Exercise 1. Given a DataFrame with a 'name' column, use .str.contains() to find all names that contain the substring 'son' (case-insensitive). Print the matching rows.

Solution to Exercise 1

Use case=False for case-insensitive search.

import pandas as pd

df = pd.DataFrame({
    'name': ['Johnson', 'Smith', 'Jackson', 'Wilson', 'Lee']
})
result = df[df['name'].str.contains('son', case=False)]
print(result)

Exercise 2. Use .str.startswith() and .str.endswith() together to filter product codes that start with 'PRD' and end with a digit. Use a regex pattern with .str.match() as an alternative.

Solution to Exercise 2

Combine startswith and regex matching.

import pandas as pd

df = pd.DataFrame({
    'code': ['PRD001', 'PRD002', 'SKU-10', 'PRD-AB', 'PRD999']
})
# Method 1: startswith + regex endswith
mask = df['code'].str.startswith('PRD') & df['code'].str.match(r'.*\d$')
print(df[mask])

Exercise 3. Use .str.len() to filter a DataFrame of descriptions, keeping only rows where the description is between 10 and 100 characters long.
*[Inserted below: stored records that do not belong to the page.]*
K -1.373 -4.438 0.138
K -10.071 -1.575 0.057
K -4.314 -1.465 0.143
O -6.828 -6.899 0.259
O -1.429 -1.559 0.341
Na -11.169 -8.244 0.415
O -1.587 -7.29 0.36
O -7.157 -1.493 0.355
O -8.852 -8.192 1.715
Na -4.325 -4.359 1.955
Na -4.389 -10.112 2.079
Nb -7.185 -7.14 2.069
Na -10.053 -4.385 2.063
Nb -12.959 -13.058 2.202
Nb -1.65 -7.203 2.237
Nb -7.119 -1.575 2.201
Pr -9.925 -10.095 2.297
O -11.735 -8.623 2.627
O -2.739 -11.671 2.721
O -11.748 -5.904 2.704
O -11.584 -11.692 2.761
O -8.443 -11.724 2.842
O -5.802 -11.748 2.816
O -6.169 -8.613 2.81
O -2.917 -8.573 2.825
O -5.849 -5.886 2.824
O -2.898 -5.862 2.813
O -5.813 -2.875 2.796
O -11.607 -2.835 2.797
O -8.503 -2.831 2.797
O -2.766 -2.829 2.802
O -8.498 -5.889 2.899
Pr -10.227 -7.084 4.129
Pr -4.247 -13.033 4.229
Pr -13.054 -10.083 4.201
Pr -4.414 -7.215 4.242
Pr -13.003 -4.352 4.232
Pr -7.186 -4.403 4.243
Pr -10.047 -13.151 4.259
Pr -6.995 -10.338 4.342
O -9.039 -9.128 4.557
O -11.383 -11.46 5.626
O -14.439 -11.418 5.644
O -11.426 -8.728 5.625
O -11.48 -5.68 5.624
O -11.405 -14.573 5.672
O -8.733 -14.635 5.701
O -5.618 -14.552 5.739
O -8.67 -11.5 5.71
O -5.696 -8.822 5.72
O -14.52 -8.726 5.682
O -8.808 -5.812 5.737
O -14.564 -5.709 5.669
O -5.699 -5.699 5.717
O -14.488 -14.562 5.793
O -5.549 -11.534 5.774
Nb -10.081 -10.122 6.022
Na -12.817 -12.995 6.257
Nb -15.791 -10.074 6.257
Nb -15.865 -4.392 6.274
Nb -10.105 -4.412 6.26
Na -7.199 -13.055 6.371
Na -7.193 -7.259 6.359
Na -12.972 -7.213 6.351
K -15.074 -12.68 7.794
O -9.874 -9.895 7.868
O -10.151 -15.935 8.111
K -10.002 -12.928 8.065
O -15.729 -10.088 8.106
K -12.781 -9.971 8.131
O -15.956 -15.985 8.179
K -12.895 -15.841 8.253

Na in place of one Nb atom (K8Na9Nb7O40Pr8, charge -4), loosely relaxed in r2SCAN:
72
Lattice="-11.532 0 0 0 -11.532 0 -5.766 -5.766 8.2605" pbc="T T T"
K -7.187 -10.094 0.19
K -1.464 -10.093 0.189
K -10.088 -7.185 0.188
O -7.135 -7.141 0.248
O -1.51 -7.14 0.247
K -10.087 -1.462 0.191
O -7.136 -1.514 0.249
O -1.509 -1.515 0.248
Na -10.091 -10.091 2.002
Na -4.324 -10.092 2.031
Na -10.09 -4.326 2.031
Nb -12.994 -12.997 2.109
Nb -7.185 -12.996 2.109
Nb -12.995 -7.187 2.108
Nb -7.185 -7.188 2.11
Na -4.32 -4.332 2.079
O -11.635 -11.637 2.476
O -8.546 -11.637 2.477
O -11.635 -8.546 2.48
O -8.544 -8.547 2.477
O -5.862 -11.658 2.704
O -2.787 -11.658 2.699
O -5.861 -8.528 2.701
O -2.786 -8.528 2.698
O -11.654 -5.864 2.699
O -8.524 -5.863 2.698
O -11.653 -2.788 2.701
O -8.524 -2.788 2.703
O -5.875 -5.878 2.842
O -2.77 -5.879 2.847
O -5.873 -2.776 2.835
O -2.771 -2.776 2.841
Pr -4.323 -12.951 4.156
Pr -10.091 -12.869 4.208
Pr -12.867 -10.092 4.207
Pr -7.313 -10.09 4.208
Pr -10.089 -7.316 4.207
Pr -4.325 -7.235 4.156
Pr -12.946 -4.325 4.156
Pr -7.231 -4.326 4.156
O -11.601 -11.602 5.352
O -8.58 -11.603 5.353
O -11.601 -8.581 5.353
O -8.58 -8.581 5.353
O -14.526 -14.525 5.637
O -11.422 -14.539 5.608
O -8.758 -14.539 5.607
O -5.655 -14.526 5.633
O -14.539 -11.424 5.603
O -5.643 -11.424 5.606
O -14.539 -8.759 5.602
O -5.642 -8.76 5.607
O -14.525 -5.656 5.639
O -5.656 -5.655 5.635
O -11.422 -5.643 5.601
O -8.757 -5.643 5.602
Na -10.093 -10.091 6.068
Nb -15.856 -15.857 6.216
Nb -10.09 -15.859 6.207
Nb -15.855 -10.092 6.207
Na -13 -13.002 6.262
Na -7.179 -13.003 6.262
Na -13.001 -7.182 6.261
Na -7.181 -7.181 6.262
K -10.09 -12.655 7.896
K -12.654 -10.092 7.919
K -7.529 -10.093 7.896
K -10.09 -7.53 7.919
O -15.861 -15.854 8.07
O -10.092 -15.864 8.067
O -15.851 -10.089 8.067
O -10.09 -10.094 8.227

Na in place of one Nb atom (K8Na9Nb7O40Pr8, charge -2), loosely relaxed in r2SCAN:
72
Lattice="-11.532 0 0 0 -11.532 0 -5.766 -5.766 8.2605" pbc="T T T"
K -7.235 -10.142 0.103
K -10.141 -7.23 0.091
K -4.338 -7.27 0.221
O -1.513 -7.023 0.188
K -7.261 -4.338 0.164
O -7.006 -1.521 0.185
O -7.379 -7.371 0.28
O -1.255 -1.248 0.311
Na -4.364 -4.362 1.949
Na -10.146 -10.144 2.017
Na -4.359 -10.111 1.985
Nb -1.439 -7.129 2.041
Na -10.106 -4.358 1.986
Nb -7.13 -1.442 2.036
Nb -7.263 -7.258 2.111
Nb -12.938 -12.934 2.158
O -8.599 -11.729 2.294
O -11.716 -8.586 2.327
O -2.793 -11.613 2.635
O -11.612 -2.787 2.624
O -2.753 -2.754 2.634
O -5.889 -11.639 2.704
O -8.594 -8.596 2.668
O -5.877 -8.542 2.686
O -2.821 -8.469 2.664
O -11.639 -5.881 2.7
O -8.546 -5.88 2.696
O -5.902 -5.901 2.705
O -2.792 -5.825 2.74
O -8.465 -2.826 2.662
O -5.821 -2.791 2.742
O -11.685 -11.681 3.127
Pr -9.901 -13.043 4.067
Pr -4.303 -12.945 4.107
Pr -13.04 -9.896 4.075
Pr -4.346 -7.183 4.122
Pr -12.945 -4.298 4.105
Pr -7.183 -4.343 4.121
Pr -7.285 -10.026 4.225
Pr -10.036 -7.292 4.227
O -8.612 -11.595 5.191
O -11.597 -8.618 5.219
O -14.489 -14.483 5.526
O -11.372 -14.443 5.512
O -14.442 -11.366 5.524
O -8.568 -8.566 5.526
O -8.692 -14.566 5.569
O -5.633 -14.494 5.587
O -5.592 -11.433 5.582
O -5.642 -8.762 5.608
O -14.569 -8.687 5.574
O -14.497 -5.626 5.581
O -11.437 -5.59 5.577
O -8.766 -5.64 5.613
O -5.622 -5.62 5.564
Na -10.083 -10.091 5.897
Nb -15.818 -15.814 6.154
Nb -10.096 -15.825 6.166
Na -7.201 -12.958 6.207
Nb -15.827 -10.092 6.171
Na -12.966 -7.192 6.207
Na -7.125 -7.121 6.308
Na -12.851 -12.856 6.356
O -11.293 -11.332 7.108
K -7.525 -10.086 7.833
K -10.088 -7.53 7.819
O -15.839 -15.831 8.01
O -10.117 -15.821 8.021
O -10.433 -10.446 8.02
O -15.83 -10.108 8.025
K -7.233 -15.759 8.214
K -15.76 -7.228 8.227

Na in place of one Nb atom (K8Na9Nb7O40Pr8), loosely relaxed in r2SCAN:
72
Lattice="-11.532 0 0 0 -11.532 0 -5.766 -5.766 8.2605" pbc="T T T"
K -7.262 -10.14 0.084
K -10.142 -7.256 0.065
O -1.502 -7.029 0.179
K -7.403 -4.315 0.181
O -7.018 -1.511 0.177
K -4.308 -7.452 0.302
O -7.324 -7.304 0.257
O -1.278 -1.267 0.296
Na -10.146 -10.144 2.017
Na -4.37 -10.114 1.982
Nb -1.441 -7.122 2.028
Na -10.102 -4.364 1.975
Na -4.338 -4.34 2.037
Nb -7.123 -1.447 2.026
Nb -12.934 -12.927 2.147
Nb -7.259 -7.246 2.102
O -8.555 -11.701 2.388
O -11.697 -8.553 2.399
O -2.796 -11.608 2.614
O -2.828 -8.47 2.621
O -11.609 -2.789 2.599
O -8.469 -2.83 2.617
O -2.747 -2.747 2.613
O -5.871 -11.643 2.684
O -8.591 -8.586 2.66
O -5.892 -8.55 2.688
O -11.64 -5.864 2.679
O -8.553 -5.884 2.697
O -5.896 -5.896 2.663
O -2.788 -5.823 2.717
O -5.82 -2.79 2.72
O -11.684 -11.68 3.116
Pr -9.921 -13.074 4.006
Pr -13.074 -9.914 4.014
Pr -4.311 -12.958 4.102
Pr -4.343 -7.179 4.12
Pr -12.959 -4.304 4.099
Pr -7.183 -4.34 4.117
Pr -7.281 -10.063 4.176
Pr -10.074 -7.277 4.175
O -8.707 -11.559 5.225
O -11.578 -8.687 5.239
O -8.709 -14.563 5.545
O -14.502 -14.496 5.512
O -11.381 -14.441 5.508
O -14.441 -11.374 5.525
O -5.614 -11.427 5.536
O -8.566 -8.557 5.528
O -11.432 -5.606 5.533
O -5.631 -5.626 5.531
O -5.644 -14.498 5.573
O -5.648 -8.758 5.582
O -14.569 -8.702 5.554
O -14.503 -5.636 5.565
O -8.764 -5.642 5.589
Na -10.042 -10.018 5.982
Nb -4.31 -10.106 6.14
Nb -10.109 -4.303 6.139
Nb -4.299 -4.294 6.141
Na -7.224 -12.935 6.208
Na -12.947 -7.203 6.208
Na -12.967 -12.976 6.308
Na -7.117 -7.113 6.297
O -11.21 -11.349 7.211
O -10.126 -15.877 7.996
O -15.854 -15.848 7.996
O -15.881 -10.116 7.997
O -10.515 -10.571 8.13
K -7.208 -9.979 8.113
K -9.975 -7.201 8.082
K -7.211 -15.751 8.168
K -15.757 -7.21 8.18

Na in place of one Nb atom (K8Na9Nb7O40Pr8, charge -1, atomic moments summing to 0.8 μB), loosely relaxed in r2SCAN:
72
Lattice="-11.532 0 0 0 -11.532 0 -5.766 -5.766 8.2605" pbc="T T T"
K -7.25 -10.142 0.087
K -10.15 -7.243 0.062
O -1.516 -6.993 0.186
K -7.388 -4.305 0.154
O -6.973 -1.529 0.17
O -7.33 -7.286 0.253
O -1.286 -1.271 0.3
K -4.296 -7.458 0.392
Na -10.149 -10.149 2.022
Na -4.378 -10.126 2.004
Nb -1.43 -7.115 2.037
Na -10.11 -4.371 1.993
Na -4.327 -4.346 2.044
Nb -7.112 -1.446 2.02
Nb -7.264 -7.244 2.103
Nb -12.944 -12.937 2.153
O -8.576 -11.728 2.31
O -11.712 -8.572 2.346
O -2.804 -11.62 2.625
O -8.596 -8.591 2.643
O -2.831 -8.46 2.628
O -11.619 -2.795 2.604
O -8.45 -2.842 2.608
O -2.752 -2.755 2.647
O -5.884 -11.648 2.716
O -5.887 -8.537 2.685
O -11.639 -5.872 2.712
O -8.543 -5.88 2.703
O -5.892 -5.892 2.664
O -2.789 -5.826 2.748
O -5.809 -2.796 2.731
O -11.694 -11.687 3.126
Pr -9.897 -13.07 4.01
Pr -13.072 -9.894 4.028
Pr -4.315 -12.952 4.117
Pr -4.351 -7.19 4.134
Pr -12.948 -4.305 4.116
Pr -7.187 -4.343 4.116
Pr -7.316 -10.036 4.219
Pr -10.048 -7.304 4.219
O -8.712 -11.581 5.211
O -11.611 -8.677 5.233
O -8.7 -14.565 5.538
O -14.5 -14.493 5.538
O -11.377 -14.43 5.514
O -14.431 -11.372 5.545
O -8.574 -8.56 5.528
O -5.63 -5.623 5.536
O -5.642 -14.497 5.586
O -5.607 -11.434 5.575
O -5.651 -8.766 5.605
O -14.577 -8.696 5.562
O -14.504 -5.633 5.585
O -11.434 -5.592 5.575
O -8.771 -5.635 5.608
Na -10.086 -10.042 5.906
Nb -10.094 -15.822 6.157
Nb -4.3 -15.825 6.157
Na -7.239 -12.942 6.205
Nb -4.308 -10.094 6.161
Na -12.955 -7.2 6.203
Na -12.948 -12.968 6.302
Na -7.125 -7.114 6.287
O -11.144 -11.394 7.257
K -7.3 -9.984 7.943
K -9.983 -7.284 7.91
O -15.862 -15.85 8.011
O -10.103 -15.852 8.018
O -15.863 -10.098 8.02
O -10.443 -10.548 8.081
K -7.217 -15.755 8.214
K -15.761 -7.216 8.222

Na in place of one Nb atom (K8Na9Nb7O40Pr8, charge +1, atomic moments summing to 2.5 μB), loosely relaxed in r2SCAN:
72
Lattice="-11.532 0 0 0 -11.532 0 -5.766 -5.766 8.2605" pbc="T T T"
K -7.229 -10.129 0.003
K -4.285 -7.411 0.219
O -1.416 -7.098 0.233
O -7.026 -1.506 0.163
O -7.329 -7.317 0.258
K -7.474 -4.318 0.278
O -1.234 -1.337 0.312
Na -4.384 -10.116 1.94
Na -10.125 -4.327 1.955
Na -4.315 -4.35 2.001
Nb -7.115 -1.447 2.014
Na -10.126 -10.117 2.051
Nb -7.223 -7.245 2.093
Nb -12.966 -7.122 2.079
Nb -12.901 -12.973 2.158
O -8.518 -11.674 2.453
O -2.802 -11.641 2.555
O -5.867 -8.552 2.641
O -2.835 -8.483 2.57
O -8.463 -2.802 2.617
O -2.718 -2.776 2.635
O -5.852 -11.65 2.688
O -11.676 -8.553 2.651
O -11.607 -5.869 2.712
O -5.876 -5.895 2.654
O -8.533 -5.847 2.656
O -2.755 -5.831 2.713
O -11.563 -2.774 2.687
O -5.811 -2.793 2.687
O -8.564 -8.541 2.751
O -11.695 -11.681 3.147
Pr -9.892 -13.047 4.042
Pr -13.239 -10.015 3.95
Pr -4.308 -12.98 4.115
Pr -7.237 -10.111 4.104
Pr -4.354 -7.186 4.119
Pr -10.018 -7.134 4.098
Pr -12.936 -4.29 4.143
Pr -7.155 -4.335 4.108
O -11.662 -8.609 5.01
O -8.734 -11.426 5.334
O -8.679 -14.564 5.532
O -14.489 -14.502 5.544
O -14.485 -11.399 5.515
O -5.63 -11.443 5.532
O -5.673 -8.768 5.531
O -14.576 -8.724 5.536
O -5.622 -5.632 5.535
O -5.629 -14.504 5.566
O -11.353 -14.441 5.563
O -8.723 -5.683 5.578
O -14.502 -5.634 5.557
O -11.402 -5.609 5.557
O -8.633 -8.647 5.694
Na -10.263 -10.021 5.868
Nb -4.35 -10.093 6.136
Nb -10.068 -4.304 6.144
Na -7.215 -12.94 6.235
Na -12.987 -7.176 6.19
Nb -15.826 -4.301 6.159
Na -12.965 -12.966 6.31
Na -7.082 -7.143 6.324
O -11.321 -11.298 7.242
K -7.344 -10.066 7.92
O -10.065 -15.875 7.991
O -15.862 -15.847 8.017
O -15.919 -10.088 7.986
O -10.548 -10.559 8.075
K -7.2 -15.799 8.169
K -15.879 -12.983 8.236
K -15.748 -7.208 8.195
K -9.945 -7.169 8.204

One Nb vacancy (K8Na8Nb7O40Pr8, charge -5), loosely relaxed in r2SCAN:
71
Lattice="-11.532 0 0 0 -11.532 0 -5.766 -5.766 8.2605" pbc="T T T"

Print the count of rows before and after filtering.

Solution to Exercise 3

Use .str.len() with .between() for length filtering.

import pandas as pd

df = pd.DataFrame({
    'description': ['Short', 'A medium-length description here',
                  'X' * 150, 'Another valid description']
})
print(f"Before: {len(df)} rows")
mask = df['description'].str.len().between(10, 100)
result = df[mask]
print(f"After: {len(result)} rows")
print(result)